Best Films of 2023
No criteria here except that they’re recent films that became available to me (through wide release, festivals, screeners, or wherever) for the first time this year.
1. Earth in the Mouth (Ewelina Rosinska)
This film has stayed in my mind all year, and I’ve watched it more times than any other film this year. Ewelina Rosinska is a major talent and in a world that cared about experimental art the appearance of her two films would’ve been a leading story in film circles and led to programming at many other festivals. I’m limiting this list to one film per artist or Rosinska’s other film, Ashes By Name Is Man, would also be on here. Here’s an excerpt from what I wrote about the pair of them for Tone Glow’s coverage of MoMI’s First Look, where they both had their US premiere:
…Rosińska arranges her material more in the manner of musical forms than of narrative, crafting rich but ambiguous layers of meaning from their harmonies and dissonances. She invites the audience to engage with that meaning actively and critically rather than to share in a lived history.
The films are musical in more than just the metaphorical sense. Sound is key to their confident rhythm and formal cohesion. A piece of audio will last through a number of cuts, tying a sequence together and shaping its inflection. In Earth in the Mouth, sound and image have a contrapuntal relationship which is largely syncopated but allows for added emphasis when they sync up. Frequent changes in the source and character of the sound create a soundscape on equal footing with the photography. Sometimes the music is diegetic, as when a choral piece begins and a few shots later the film cuts to the choir singing it, but other times the sound is independent from the images, or even sharply contrasts it, as when a synthy new-wave song plays while the camera shows an organist playing for a church service. In one stunning sequence, the film goes completely silent while a rock band is shown rehearsing.
2. May December (Todd Haynes)
The closest thing to a perfectly constructed film this year, a masterclass in tonal and generic sophistication. My first post on this blog was a review of May December.

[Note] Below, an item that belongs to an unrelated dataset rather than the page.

"Ga", "Ga", "Pd", "Ga", "Ga", "Ga", "Ga", "O", "O", "O", "O", "O", "O", "O", "C", "C", "C", "C", "C", "C", "C", "C", "C", "C", "C", "C", "C", "C", "C", "C", "C", "C", "C", "C", "C", "C", "C", "C", "C", "C", "C", "C", "C", "C", "C", "C", "C", "C", "C", "C", "C", "C", "C", "C", "C", "C", "C", "C", "C", "C", "C", "C", "C", "C", "C", "C", "C", "C", "C", "C", "C", "C", "C", "C", "C", "C", "C", "C", "C", "C", "C", "C", "C", "C", "C", "C", "C", "C", "C", "C", "C", "C", "C", "C", "C", "C", "C", "C", "C", "C", "C", "C", "C", "C", "C", "C", "C", "C", "C", "C", "C", "C", "C", "C", "C", "C", "C", "C", "C", "C", "C", "C", "C", "C", "C", "C", "C", "C", "C", "C", "C", "C", "C", "C", "C", "C", "C", "C", "C", "C", "C", "C", "C", "C", "C", "C", "C", "C", "C", "C", "C", "C", "C", "C", "O", "O", "O", "O", "O", "O", "O", "Ga", "Ga", "Ga", "Ga", "Ga", "Pd", "Ga", "Ga", "Ga", "Ga", "Pd", "Ga", "Ga", "Ga", "Ga", "Ga", "Pd", "Ga", "Ga", "Ga", "Ga", "Ga", "Pd", "Ga", "Ga", "Ga", "Ga", "Ga", "Pd", "Ga"], "cartesian_positions_angstrom": [[-1.235, 0.566, -13.295], [-4.247, 3.473, -13.12], [-1.957, 4.496, -13.314], [-3.668, 0.779, -13.18], [-4.988, -1.476, -13.081], [-5.008, -2.838, -11.005], [-3.573, 2.312, -10.947], [-1.452, -0.845, -10.996], [-5.061, -0.075, -11.0], [-1.297, 0.739, -9.926], [-5.037, 2.863, -9.894], [-3.733, 0.72, -9.912], [-1.262, 5.136, -9.904], [-2.646, -1.527, -9.882], [-2.376, 3.001, -9.854], [-5.031, -1.456, -9.812], [-2.499, 2.92, -8.49], [-2.526, -1.461, -8.51], [-1.259, 0.73, -8.499], [-5.03, 2.908, -8.481], [-3.775, 0.732, -8.49], [-1.258, 5.092, -8.486], [-5.032, -1.447, -8.435], [-1.26, -0.724, -7.987], [-2.515, 1.456, -7.98], [-5.036, 1.456, -7.968], [-5.032, -2.907, -7.966], [-3.772, 3.637, -7.966], [-3.768, -0.72, -7.954], [-1.257, 3.642, -7.944], [-1.256, -0.724, -6.432], [-5.032, -2.911, -6.423], [-5.028, 1.453, -6.421], [-2.515, 1.455, -6.432], [-3.771, 3.636, -6.425], [-3.769, -0.72, -6.418], [-1.253, 3.644, -6.415], [-5.03, -4.362, -5.91], [-3.771, 2.185, -5.909], [-2.513, 4.365, -5.908], [-1.256, 2.183, -5.912],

3. ALLENSWORTH (James Benning)
I think this is Benning’s best film in maybe a decade. Here’s part of what I wrote for Tone Glow’s coverage of the Berlinale:
These are some of Benning’s best compositions in years, a reminder of his near-miraculous ability to capture and develop subtle changes through duration. Images are recomposed in real time through the shifting of sunlight through changing cloud cover. The experience of a static shot is altered subtly but profoundly as a noisy train passes through the background, refocusing our attention such that the “silence” of background noise emerges as a complex soundscape in its own right and the dividing line of the horizon gains emphasis from the lingering vision of the train.

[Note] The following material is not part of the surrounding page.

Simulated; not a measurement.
{"formula": "V4W4Mo", "space_group": "I4/mmm", "property": "orbital make-up of the electronic states", "method": {"name": "r²SCAN, with Löwdin's projections of the states", "program": "our DFT code", "known_error": "In our tests on 61 crystals, our DFT code and VASP agreed within 0.05 eV on a centre and 1 point on a share nine times in ten, but another choice of orbitals often changes a share by 10 to 60% of itself, and typically moves a centre by 0.1 eV, or by 0.3 for an early metal's d and 0.7 for a metal's p."}, "notes": ["Our DFT code projects the states on free atoms' orbitals, made orthogonal by Löwdin's method, and our own script averages over energy, so counts and shares are approximate.", "A shell's centre is the mean energy of the middle 80% of its filled states, over all its element's atoms, and its marks are the means around their 10% and 90% points. Its count includes its share of the bonds, so a formally empty shell has one too.", "Energies are from the Fermi level, and states are counted down to −17 eV. A shell may have gaps between its marks, so its centre is a mean and needn't be a level. Weight in a distant band can pull a mark far out, and the centre too.", "Densities of states are of both spins, and are converged to about 5%, except beside narrow peaks and in dips. Those at the Fermi level are averaged over about 0.1 eV, so beside a steep edge they take in its tail.", "The rest of the states lies in shells that aren't named, such as most elements' outer s, or in no orbital, as between the atoms. Most metals' empty p shells aren't projected on, so their neighbours' counts and shares take in part of that weight.", "These states are calculated without spin–orbit coupling, which would split W 5d."], "structure": {"cell": {"a": 9.238, "c": 3.103}, "sites": [["V", "8i", 0.3378, 0, 0], ["W", "8h", 0.3321, 0.3321, 0], ["Mo", "2a", 0, 0, 0]], "relaxed_in": "r²SCAN", "starting_structure": "a calculated one from the Alexandria database"}, "values": {"filled_shells": {"V 3d": {"electrons_per_atom": 3.9, "centre_eV": -1.37, "lower_mark_eV": -3.4, "upper_mark_eV": -0.3}, "W 5d": {"electrons_per_atom": 5.0, "centre_eV": -2.49, "lower_mark_eV": -4.5, "upper_mark_eV": -0.7}, "Mo 4d": {"electrons_per_atom": 5.3, "centre_eV": -2.8, "lower_mark_eV": -4.8, "upper_mark_eV": -0.9}}, "states_at_the_fermi_level_per_eV_per_atom": 0.76, "mean_states_per_eV_per_atom_in_ranges_from_the_fermi_level": {"−1.5 to 0 eV": 1.34, "−0.3 to 0 eV": 1.09, "0 to 0.3 eV": 0.55, "0 to 1.5 eV": 0.54}, "shares_at_the_fermi_level_percent": {"V 3d": 56, "W 5d": 25, "Mo 4d": 5, "the rest": 15}, "states_at_the_fermi_level_per_eV_per_atom_of_its_element": {"V 3d": 0.95, "W 5d": 0.42, "Mo 4d": 0.31}}, "ground_state": {"method": "r²SCAN", "program": "our DFT code", "energy_above_hull_meV_per_atom": 42, "magnetic_order": "none"}, "notes_on_the_results": {"notes": ["Within 1.5 eV of the Fermi level the density of states, per eV and atom and averaged over about 0.1 eV, is highest (1.58) at −0.70 eV. It stays above half of that from −2.73 to −0.03 eV, which reaches beyond those 1.5 eV. Within 1.5 eV of the Fermi level it is lowest (0.42) at +0.45 eV."]}, "run_times": {"this_property": ["Our DFT code, r²SCAN single point with density of states (9 atoms, 12×12×12 k-mesh, 22×22×22 k-mesh for the density of states): 51 s on 16 vCPUs (AMD EPYC)."]}}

This gradual development of deceptively simple materials informs not just sounds and images but the thematic material and overall structure. The film’s first shot is of a tree in an empty field; it could be anywhere. The next several show buildings framed in relative isolation with nothing to identify the place or time beyond architectural style. ALLENSWORTH slowly reveals its own artifice. A building, which in one shot appears alone, reappears in the background of a subsequent shot; it becomes clear that it’s one in a row of buildings, one piece of a bigger place and history.

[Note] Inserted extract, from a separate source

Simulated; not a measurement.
{"series": "Adsorption of substituted benzenes on TiN(111), with a full layer of O in the places of the next N, and H on one O in three", "what_changes": "the substituent", "about": "These values are gathered from the members' own records, and the series may have further members that aren't given here. A pair of members is compared in the methods that have both. The methods disagree on it if two put it in opposite orders, each by more than any stated margin, and it's otherwise too close to tell if one is within that margin. Signs are counted likewise. A percentage is null where the mean size is within the margin. Agreement between methods doesn't show that they're right.", "quantities": [{"quantity": "adsorption energy, in eV", "methods_and_checks": ["Plane-wave PAW DFT, with one adsorbate in a periodic slab's cell. A learned potential proposed the poses, r²SCAN+rVV10 relaxed the best, and the other functionals took its lowest structure, which they relaxed again on metals and left as it was elsewhere, so another form may be lower in them. Each value is for the lowest structure found in which the adsorbate stays whole, counted from the clean slab and the free adsorbate, and is negative for binding. A member that reacted in every start has no such value, and is missing. Reactions weren't searched for and no barrier was calculated, so a member with no remark on a lower product may be only metastable too. Members can also differ in their cell, as each one's coverage shows, and unlike surfaces in their slab's thickness and in how fully they're ended."], "members": [{"member": "C6H6", "note": "1.1 per nm²; no bond to the surface; its class is unchecked against measurements", "r²SCAN+rVV10": -0.55, "rev-vdW-DF2": -0.48, "vdW-DF2": -0.46}, {"member": "aniline", "note": "1.1 per nm²; hydrogen-bonded; its class is unchecked against measurements", "r²SCAN+rVV10": -0.91, "rev-vdW-DF2": -0.86, "vdW-DF2": -0.8}, {"member": "PhSH", "note": "1.1 per nm²; hydrogen-bonded; its class is unchecked against measurements", "r²SCAN+rVV10": -0.87, "rev-vdW-DF2": -0.8, "vdW-DF2": -0.75}, {"member": "benzaldehyde", "note": "1.1 per nm²; O bonded to the surface's Ti at 1.87 Å, with 3 Ti–N bonds of the slab opened; its class is unchecked against measurements", "r²SCAN+rVV10": -1.07, "rev-vdW-DF2": -0.68, "vdW-DF2": -1.23}], "agreement": {"margin": 0.05, "all methods": {"on_each_member's_sign": {"agree": 4, "disagree": 0}, "on_each_pair's_order": {"agree": 3, "disagree": 2, "too_close_to_tell": 1}}, "rev-vdW-DF2 against r²SCAN+rVV10": {"on_each_member's_sign": {"agree": 4, "disagree": 0}, "on_each_pair's_order": {"agree": 3, "disagree": 2, "too_close_to_tell": 1}, "mean_difference": 0.145, "mean_absolute_difference_as_percent_of_the_mean_size": 17.1, "mean_absolute_difference_in_changes_between_members_as_percent_of_their_mean_size": 63.8}, "vdW-DF2 against r²SCAN+rVV10": {"on_each_member's_sign": {"agree": 4, "disagree": 0}, "on_each_pair's_order": {"agree": 5, "disagree": 0, "too_close_to_tell": 1}, "mean_difference": 0.04, "mean_absolute_difference_as_percent_of_the_mean_size": 14.1, "mean_absolute_difference_in_changes_between_members_as_percent_of_their_mean_size": 53.7}}}]}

4. Laberint Sequences (Blake Williams)
More than any other film this year, Laberint Sequences suggests how avant garde visual art might find exciting new directions that still clearly build on tradition. I have more words about this film coming out soon in another outlet.
5. EVENTIDE (Sharon Lockhart)
6. Here (Bas Devos)
I wrote briefly about this (and a few other films on this list) as part of my coverage of Film Fest Knox for In Review Online.
7. Our Body (Claire Simon)
8. Mechanisms Common to Disparate Phenomena: #59 (Joost Rekveld)
I have a review of this coming out soon in Tone Glow’s coverage of Light Matter, where the film had its US premiere. Here’s an excerpt:
Rekveld’s latest, Mechanisms Common to Disparate Phenomena, is a huge conceptual leap forward that retains the beauty of his visual patterns while deeply interrogating their seeming abstraction. After a prologue detailing key discoveries that led to chaos theory, the bulk of the film uses sound—including music, field recordings, and found sound from mid-century sci fi B movies—to create a web of meaning nearly as intricate as the geometric patterns on screen.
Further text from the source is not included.